Written by Erik Hedborg

By CRU Principal Analyst Erik Hedborg, from CRU’s Steelmaking Raw Materials Monitor

Iron ore prices have jumped by over $30 /dmt in the past week as Chinese markets reopened with exceptionally bullish sentiment among futures traders. Both iron ore and steel prices witnessed unprecedented price increases in the past week and on May 11, CRU assessed the 62% Fe fines price at $220.0 /dmt, a $32.0 /dmt increase w/w.

Following a five-day Labor Day holiday, the Chinese steel market reopened on May 6, and Chinese steel prices have since skyrocketed. Domestic HRC and rebar prices have gone up by RMB830 /t and RMB850 /t, respectively, compared with the last assessment prior to the holiday.

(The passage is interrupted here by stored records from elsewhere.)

{"formula": "Al2NbV", "sg": "I4/mmm", "xc": "DFT-r2SCAN", "Fermi-level DOS projected onto Nb 4d orbitals (per eV per Nb atom)": 0.60, "Fermi-level DOS projected onto V 3d orbitals (per eV per V atom)": 0.80, "Fermi-level DOS projected onto Al 3p orbitals (per eV per Al atom)": 0.12}
{"formula": "Fe5C2", "sg": "C2/c", "xc": "DFT-r2SCAN", "Fermi-level DOS projected onto Fe 3d orbitals (per eV per Fe atom)": 0.53, "Fermi-level DOS projected onto C 2p orbitals (per eV per C atom)": 0.17}
{"formula": "La2Mn3P4Rh", "sg": "P-4m2", "xc": "DFT-r2SCAN", "Fermi-level DOS projected onto La 5d orbitals (per eV per La atom)": 0.58, "Fermi-level DOS projected onto La 4f orbitals (per eV per La atom)": 0.10, "Fermi-level DOS projected onto Mn 3d orbitals (per eV per Mn atom)": 0.43, "Fermi-level DOS projected onto Rh 4d orbitals (per eV per Rh atom)": 0.84, "Fermi-level DOS projected onto P 3p orbitals (per eV per P atom)": 0.24}
{"formula": "La4Zn", "sg": "I4/mmm", "xc": "DFT-r2SCAN", "Fermi-level DOS projected onto La 5d orbitals (per eV per La atom)": 0.85, "Fermi-level DOS projected onto La 4f orbitals (per eV per La atom)": 0.098, "Fermi-level DOS projected onto Zn 3d orbitals (per eV per Zn atom)": 0.014}
{"formula": "Ag3CaO13P3", "sg": "P21/m", "xc": "DFT-r2SCAN", "Fermi-level DOS projected onto Ag 4d orbitals (per eV per Ag atom)": 0.30, "Fermi-level DOS projected onto Ca 3d orbitals (per eV per Ca atom)": 0.009, "Fermi-level DOS projected onto P 3p orbitals (per eV per P atom)": 0.007, "Fermi-level DOS projected onto O 2p orbitals (per eV per O atom)": 0.15}
{"formula": "Zr11Co4In9", "sg": "Cmmm", "xc": "DFT-r2SCAN", "Fermi-level DOS projected onto Zr 4d orbitals (per eV per Zr atom)": 0.59, "Fermi-level DOS projected onto Co 3d orbitals (per eV per Co atom)": 0.27, "Fermi-level DOS projected onto In 5s orbitals (per eV per In atom)": 0.014, "Fermi-level DOS projected onto In 5p orbitals (per eV per In atom)": 0.14}
{"formula": "C2Mo3", "sg": "R-3c", "xc": "DFT-r2SCAN", "Fermi-level DOS projected onto Mo 4d orbitals (per eV per Mo atom)": 1.13, "Fermi-level DOS projected onto C 2p orbitals (per eV per C atom)": 0.14}
{"formula": "CLa6Zn2", "sg": "P21/c", "xc": "DFT-r2SCAN", "Fermi-level DOS projected onto La 5d orbitals (per eV per La atom)": 0.82, "Fermi-level DOS projected onto La 4f orbitals (per eV per La atom)": 0.079, "Fermi-level DOS projected onto Zn 3d orbitals (per eV per Zn atom)": 0.011, "Fermi-level DOS projected onto C 2p orbitals (per eV per C atom)": 0.19}
{"formula": "MnNb2Ti", "sg": "I4/mmm", "xc": "DFT-r2SCAN", "Fermi-level DOS projected onto Ti 3d orbitals (per eV per Ti atom)": 0.66, "Fermi-level DOS projected onto Nb 4d orbitals (per eV per Nb atom)": 0.72, "Fermi-level DOS projected onto Mn 3d orbitals (per eV per Mn atom)": 0.48}
{"formula": "V2CrNi9", "sg": "P4/mmm", "xc": "DFT-r2SCAN", "Fermi-level DOS projected onto V 3d orbitals (per eV per V atom)": 0.93, "Fermi-level DOS projected onto Cr 3d orbitals (per eV per Cr atom)": 0.87, "Fermi-level DOS projected onto Ni 3d orbitals (per eV per Ni atom)": 0.29}
{"formula": "As2PdRb5", "sg": "P63/mmc", "xc": "r2SCAN+rVV10", "Fermi-level DOS projected onto Pd 4d orbitals (per eV per Pd atom)": 0.54, "Fermi-level DOS projected onto As 4s orbitals (per eV per As atom)": 0.003, "Fermi-level DOS projected onto As 4p orbitals (per eV per As atom)": 0.72}
{"formula": "PtS3Te4Y8", "sg": "R-3m", "xc": "r2SCAN+rVV10", "Fermi-level DOS projected onto Y 4d orbitals (per eV per Y atom)": 0.61, "Fermi-level DOS projected onto Pt 5d orbitals (per eV per Pt atom)": 0.061, "Fermi-level DOS projected onto Te 5s orbitals (per eV per Te atom)": 0.006, "Fermi-level DOS projected onto Te 5p orbitals (per eV per Te atom)": 0.079, "Fermi-level DOS projected onto S 3p orbitals (per eV per S atom)": 0.038}
{"formula": "Mn3Ti", "sg": "C2/m", "xc": "DFT-r2SCAN", "Fermi-level DOS projected onto Ti 3d orbitals (per eV per Ti atom)": 0.72, "Fermi-level DOS projected onto Mn 3d orbitals (per eV per Mn atom)": 0.44}
{"formula": "AlFe4Ge", "sg": "Pmc21", "xc": "DFT-r2SCAN", "Fermi-level DOS projected onto Fe 3d orbitals (per eV per Fe atom)": 0.47, "Fermi-level DOS projected onto Al 3p orbitals (per eV per Al atom)": 0.19, "Fermi-level DOS projected onto Ge 4s orbitals (per eV per Ge atom)": 0.033, "Fermi-level DOS projected onto Ge 4p orbitals (per eV per Ge atom)": 0.21}
{"formula": "BaSb4Sn3", "sg": "Pnma", "xc": "r2SCAN+rVV10", "Fermi-level DOS projected onto Ba 5d orbitals (per eV per Ba atom)": 0.026, "Fermi-level DOS projected onto Sn 5s orbitals (per eV per Sn atom)": 0.009, "Fermi-level DOS projected onto Sn 5p orbitals (per eV per Sn atom)": 0.015, "Fermi-level DOS projected onto Sb 5s orbitals (per eV per Sb atom)": 0.005, "Fermi-level DOS projected onto Sb 5p orbitals (per eV per Sb atom)": 0.027}
{"formula": "BCaNi3Pd", "sg": "P6/mmm", "xc": "DFT-r2SCAN", "Fermi-level DOS projected onto Ca 3d orbitals (per eV per Ca atom)": 0.14, "Fermi-level DOS projected onto Ni 3d orbitals (per eV per Ni atom)": 0.43, "Fermi-level DOS projected onto Pd 4d orbitals (per eV per Pd atom)": 0.31, "Fermi-level DOS projected onto B 2p orbitals (per eV per B atom)": 0.20}
{"formula": "W5RuIr6", "sg": "Immm", "xc": "DFT-r2SCAN", "Fermi-level DOS projected onto W 5d orbitals (per eV per W atom)": 0.54, "Fermi-level DOS projected onto Ru 4d orbitals (per eV per Ru atom)": 0.93, "Fermi-level DOS projected onto Ir 5d orbitals (per eV per Ir atom)": 0.31}
{"formula": "CaCu2GeSi", "sg": "I4mm", "xc": "DFT-r2SCAN", "Fermi-level DOS projected onto Ca 3d orbitals (per eV per Ca atom)": 0.23, "Fermi-level DOS projected onto Cu 3d orbitals (per eV per Cu atom)": 0.12, "Fermi-level DOS projected onto Ge 4s orbitals (per eV per Ge atom)": 0.036, "Fermi-level DOS projected onto Ge 4p orbitals (per eV per Ge atom)": 0.40, "Fermi-level DOS projected onto Si 3p orbitals (per eV per Si atom)": 0.35}
{"formula": "ScNi2In", "sg": "Fm-3m", "xc": "DFT-r2SCAN", "Fermi-level DOS projected onto Sc 3d orbitals (per eV per Sc atom)": 0.51, "Fermi-level DOS projected onto Ni 3d orbitals (per eV per Ni atom)": 0.59, "Fermi-level DOS projected onto In 5s orbitals (per eV per In atom)": 0.041, "Fermi-level DOS projected onto In 5p orbitals (per eV per In atom)": 0.42}
{"formula": "C2GaPTi4", "sg": "P-6m2", "xc": "DFT-r2SCAN", "Fermi-level DOS projected onto Ti 3d orbitals (per eV per Ti atom)": 0.82, "Fermi-level DOS projected onto Ga 4s orbitals (per eV per Ga atom)": 0.022, "Fermi-level DOS projected onto Ga 4p orbitals (per eV per Ga atom)": 0.17, "Fermi-level DOS projected onto C 2p orbitals (per eV per C atom)": 0.055, "Fermi-level DOS projected onto P 3p orbitals (per eV per P atom)": 0.26}
{"formula": "V3Fe4Zn", "sg": "R-3m", "xc": "DFT-r2SCAN", "Fermi-level DOS projected onto V 3d orbitals (per eV per V atom)": 0.56, "Fermi-level DOS projected onto Fe 3d orbitals (per eV per Fe atom)": 0.95, "Fermi-level DOS projected onto Zn 3d orbitals (per eV per Zn atom)": 0.022}
{"formula": "Ga4MgPt", "sg": "Cmcm", "xc": "DFT-r2SCAN", "Fermi-level DOS projected onto Pt 5d orbitals (per eV per Pt atom)": 0.14, "Fermi-level DOS projected onto Ga 4s orbitals (per eV per Ga atom)": 0.059, "Fermi-level DOS projected onto Ga 4p orbitals (per eV per Ga atom)": 0.25}
{"formula": "Ga2Pt9V", "sg": "P4/mmm", "xc": "DFT-r2SCAN", "Fermi-level DOS projected onto V 3d orbitals (per eV per V atom)": 0.86, "Fermi-level DOS projected onto Pt 5d orbitals (per eV per Pt atom)": 0.71, "Fermi-level DOS projected onto Ga 4s orbitals (per eV per Ga atom)": 0.044, "Fermi-level DOS projected onto Ga 4p orbitals (per eV per Ga atom)": 0.12}
{"formula": "K4Au7Ge2", "sg": "R-3m", "xc": "DFT-r2SCAN", "Fermi-level DOS projected onto Au 5d orbitals (per eV per Au atom)": 0.050, "Fermi-level DOS projected onto Ge 4s orbitals (per eV per Ge atom)": 0.10, "Fermi-level DOS projected onto Ge 4p orbitals (per eV per Ge atom)": 0.30}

Ba<sub>2</sub>MgH<sub>6</sub> (space group Fm-3m, no. 225) / rev-vdW-DF2 (remark: doubtful: it includes the strain energy of another functional's geometry) / formation energy -0.51 eV per atom
Ta<sub>8</sub>Ga<sub>2</sub>AlGeC<sub>4</sub> (space group Imm2, no. 44) / PBEsol / formation energy -0.56 eV per atom
SrScAgTe3 (space group Cmcm) / PBEsol / formation energy -1.10 eV per atom
Al5PAs4 (space group Imm2) / PBEsol / formation energy -0.46 eV per atom
Mg<sub>3</sub>PdAu<sub>5</sub>Zn<sub>3</sub> (space group Imm2, no. 44) / optB88-vdW (remark: doubtful: it includes the strain energy of another functional's geometry) / formation energy -0.43 eV per atom
Pd<sub>5</sub>Cu<sub>7</sub> (space group C2/m, no. 12) / PBEsol / formation energy -0.09 eV per atom
Hf<sub>4</sub>TiN<sub>5</sub> (space group I4/m, no. 87) / r2SCAN+D3(BJ) / formation energy -1.96 eV per atom
Ru<sub>3</sub>Rh<sub>2</sub>CoAl<sub>6</sub> (space group Immm, no. 71) / HSE06 (remark: doubtful: it includes the strain energy of another functional's geometry) / formation energy -1.01 eV per atom
TiSiC<sub>2</sub> (space group P-4m2, no. 115) / MACE-MPA-0 (machine-learned potential) / formation energy -0.12 eV per atom
Ir<sub>2</sub>Ni<sub>10</sub>CuAu<sub>3</sub> (space group Pmmm, no. 47) / PBEsol / formation energy 0.12 eV per atom
Hf2ZrCo4Si4 (space group Immm) / PBEsol / formation energy -0.91 eV per atom
In<sub>2</sub>GeTe<sub>6</sub> (space group C2/c, no. 15) / PBEsol / formation energy -0.06 eV per atom
Sn<sub>3</sub>Ge<sub>5</sub>Si<sub>4</sub> (space group Pm, no. 6) / SG4 / formation energy 0.08 eV per atom
Ba2Ca2SbBiS (space group I4mm) / PBEsol / formation energy -1.38 eV per atom
Al<sub>4</sub>B<sub>2</sub>N<sub>2</sub>As<sub>3</sub>P (space group P1, no. 1) / r2SCAN / formation energy -0.57 eV per atom
HfTa<sub>5</sub>W<sub>6</sub> (space group Immm, no. 71) / GAM (remark: doubtful: it includes the strain energy of another functional's geometry) / formation energy 0.01 eV per atom
W<sub>2</sub>Pt<sub>4</sub>Ni<sub>3</sub> (space group C2/m, no. 12) / PBEsol / formation energy -0.29 eV per atom
Sc<sub>2</sub>PtPd (space group Fm-3m, no. 225) / HSE06 (remark: doubtful: it includes the strain energy of another functional's geometry) / formation energy -1.25 eV per atom
SiGeC<sub>2</sub> (space group Cm, no. 8) / SCAN (remark: doubtful: it includes the strain energy of another functional's geometry) / formation energy 0.03 eV per atom
Cs<sub>2</sub>SrMnBr<sub>6</sub> (space group P-3m1, no. 164) / SOGGA (remark: doubtful: it includes the strain energy of another functional's geometry) / formation energy -1.68 eV per atom
TiTaCN (space group R3m, no. 160) / HSE06 (remark: doubtful: it includes the strain energy of another functional's geometry) / formation energy -1.22 eV per atom
CsK<sub>3</sub>Au<sub>4</sub> (space group Im-3m, no. 229) / AM05 / formation energy -0.12 eV per atom
Ta<sub>5</sub>Nb<sub>3</sub>Co<sub>8</sub> (space group Cm, no. 8) / r2SCAN+rVV10 (remark: doubtful: it includes the strain energy of another functional's geometry) / formation energy -0.12 eV per atom
CdZn<sub>4</sub>S<sub>5</sub> (space group Imm2, no. 44) / r2SCAN+D4 / formation energy -0.99 eV per atom
Co<sub>5</sub>Pd (space group P-3m1, no. 164) / SevenNet-0 (machine-learned potential) / formation energy 0.06 eV per atom
MnGeSe4 (space group P2/m), sheet, 1 layer / PET-OMat-S (machine-learned potential) (remark: doubtful: it includes the strain energy of another functional's geometry) / formation energy -0.34 eV per atom
RbNbAsO<sub>5</sub>Cl (space group P4/nmm, no. 129) / r2SCAN / formation energy -2.13 eV per atom
rhombohedral LaGaO<sub>3</sub> / r2SCAN / formation energy -2.97 eV per atom
MnBe<sub>3</sub>Se<sub>4</sub> (space group P-43m, no. 215) / r2SCAN (remark: not the ground state) / formation energy -0.88 eV per atom
V<sub>2</sub>FeNi<sub>3</sub>Zn<sub>6</sub> (space group I4mm, no. 107) / PBEsol (remark: doubtful) / formation energy -0.09 eV per atom
YAgAl (space group P-62m, no. 189) / PBEsol / formation energy -0.46 eV per atom
Zr<sub>2</sub>GeSiO<sub>8</sub> (space group P2/m, no. 10) / PBEsol / formation energy -2.72 eV per atom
Computed values

Pb3 Se1 Te2 (space group P-6m2, No. 187), on the lattice of Ca3SeTe2 | DFT-PBEsol | shear modulus (VRH average): 23.34 GPa | E_Hill: 62.57 GPa | C11: 78.28 GPa | C12: 53.19 GPa | C13: 56.68 GPa
InGaAs2 (space group P3m1), -3% biaxial strain in the (10-10) plane, other dimensions held | DFT-PBE | lowest zone-centre optic mode frequency (negative when imaginary): 35.92 1/cm
Ga5 In1 Se1 Te5, two-dimensional structure, +0.75% biaxial strain in its plane | DFT-PBE | calculated bandgap: 1.2 eV
La1 Pd2 Sb2 (space group P4/nmm, No. 129), +3.38% shear strain between [110] and [001] | DFT-PBE (remark: doubtful: the cells may differ in a second way, such as a distortion that only some of them made, so their differences needn't come from the stated change) | electronic DOS in a window of about ±0.2 eV centered on the Fermi energy: 0.411 states/eV per atom | ΔE vs. the undeformed cell: 1.330 meV/atom | stress in shear: 0.810 GPa
2H-tungsten diselenide, +4.5% shear strain between [1-100] and [0001] | GFN1-xTB (tight binding) (remark: doubtful) | conduction-band effective mass: 0.55 m_e
Ge1 Na2 O4 Zn1 (space group Pmm2, No. 25) | SCAN (remark: doubtful: it includes the strain energy of another functional's geometry) | formation energy from the elements: -1.7 eV atom⁻¹
C1 Ge1 Te4 (space group C2, No. 5) | WC | calculated smallest direct gap: 0.515 eV
Ga2 Se1 Te1 (space group P3m1, No. 156), -1.6% uniaxial strain along [11-20] | PBE+D3(BJ) | volume per atom: 27 Å³/atom
LaLuO3 (space group Pnma), +0.8% biaxial strain in the (010) plane | DFT-PBEsol | harmonic mean of the directional hole effective masses: 1.062 m_e | ΔE vs. the undeformed cell: 1.395 meV/atom | average in-plane stress (σ_xx + σ_yy)/2 (tensile > 0): 2.100 GPa
GaB5N4P2 (space group Amm2), at 0.5 GPa | GFN1-xTB (tight binding) | calculated bandgap: 0.0 eV
Ag1 Al1 Co1 Cu1 (space group I-4m2, No. 119), +2% biaxial strain in the (001) plane | r2SCAN+rVV10 | electronic DOS in a window of about ±0.4 eV centered on the Fermi energy: 0.385 states/eV per atom | highest spin magnetic moment among all atomic sites: 1.811 Bohr magnetons
KLiTa2O6 (space group R3m) | SevenNet-0 (machine-learned potential) | lowest zone-centre optic mode frequency (negative when imaginary): -222.5 1/cm
rutile tin dioxide (space group P42/mnm, No. 136), -0.75% uniaxial strain along [100] | DFT-r2SCAN | calculated bandgap: 1.7 eV; vs experiment: unstrained SnO2 (rutile, P42/mnm): band gap = 3.7 eV (0 K)
Co6 Mo1 Nb1 (space group P-6m2, No. 187), at 2.5 GPa | DFT-r2SCAN | electronic DOS in a window of about ±0.2 eV centered on the Fermi energy: 0.903 states/eV per atom
GdAuAs2 (space group Cmce) | PBE+U | unit-cell parameter a: 5.741 Å | unit-cell edge length b: 5.768 Å | unit-cell parameter c: 20.43 Å
BP (space group P63/mmc) | DFT-PBEsol | volume per atom: 10 Å³/atom; vs experiment: BP (F-43m): volume = 11.77 Å³/atom (diffraction)
Nb1 O8 Ta2 Ti1 (space group Cmm2, No. 35) | DFT-PBE | formation energy from the elements: -2.7 eV atom⁻¹
Ge3 Ir2 Pt2 Si1 (space group Pm, No. 6) | PET-OMat-S (machine-learned potential) | lowest zone-centre optic mode frequency (negative when imaginary): 59.35 1/cm
Ag6 Sn1 Zn1 (space group Pmm2, No. 25), at 2.5 GPa | DFT-r2SCAN | electronic DOS in a window of about ±0.2 eV centered on the Fermi energy: 0.316 states/eV per atom
half-Heusler CuCdSb | DFT-PBEsol | lowest zone-centre optic mode frequency (negative when imaginary): 109.2 1/cm
wurtzite aluminum nitride (space group P63mc, No. 186), +1.6% uniaxial strain along [0001], other dimensions held | DFT-HSE06 | calculated smallest direct gap: 5.280 eV; vs experiment: unstrained AlN (wurtzite, P63mc): band gap = 6.2 eV (300 K, direct)
Ti2NbMoN4 (space group P3m1), +1% uniaxial strain along [1-100] | SevenNet-l3i5 (machine-learned potential) | volume per atom: 11 Å³/atom
cubic cesium calcium chloride | MACE-MPA-0 (machine-learned potential) | lowest zone-centre optic mode frequency (negative when imaginary): 42.78 1/cm
Lu1 Mg6 Sc1 (space group P-6m2, No. 187) | DFT-PBEsol | volume per atom: 23 Å³/atom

Such sharp price increases were not supported by supply-demand fundamentals but more associated with speculative trading. In fact, deduced underlying steel demand slightly dropped over the holiday period for both steel flat and long products. Our trader contacts told us that the massive and rapid price increases were on the back of the expectation that steel demand would remain elevated while steel production cuts would be expanded from Tangshan and the rest of Hebei province to other regions, tightening the market balance. Nonetheless, we have yet heard any formal announcement of such production cuts in previously rumored Shandong and Jiangsu province. We believe massive money supply in the market is flooding into the commodity sector, which is also playing a role in supporting these price gains.

High steel prices and margins have consequently lifted steelmaking raw materials prices through demand improvement by means of higher actual consumption and inventory build-up. The surveyed BF capacity utilization further edged up over the Labor Day holiday and is now very close to peak levels in mid-February. This provided a good reason for Chinese steelmakers to keep buying raw materials to maintain intensive operation and building inventories to reduce the risk of downtime caused by shortages of raw materials supply. Particularly, steelmakers continued to prefer medium-to-high grade iron ore wherever accessible in order to lift BF productivity and maximize steel production, and this resembles the market condition in 2017-2018 when steel production cuts were in place.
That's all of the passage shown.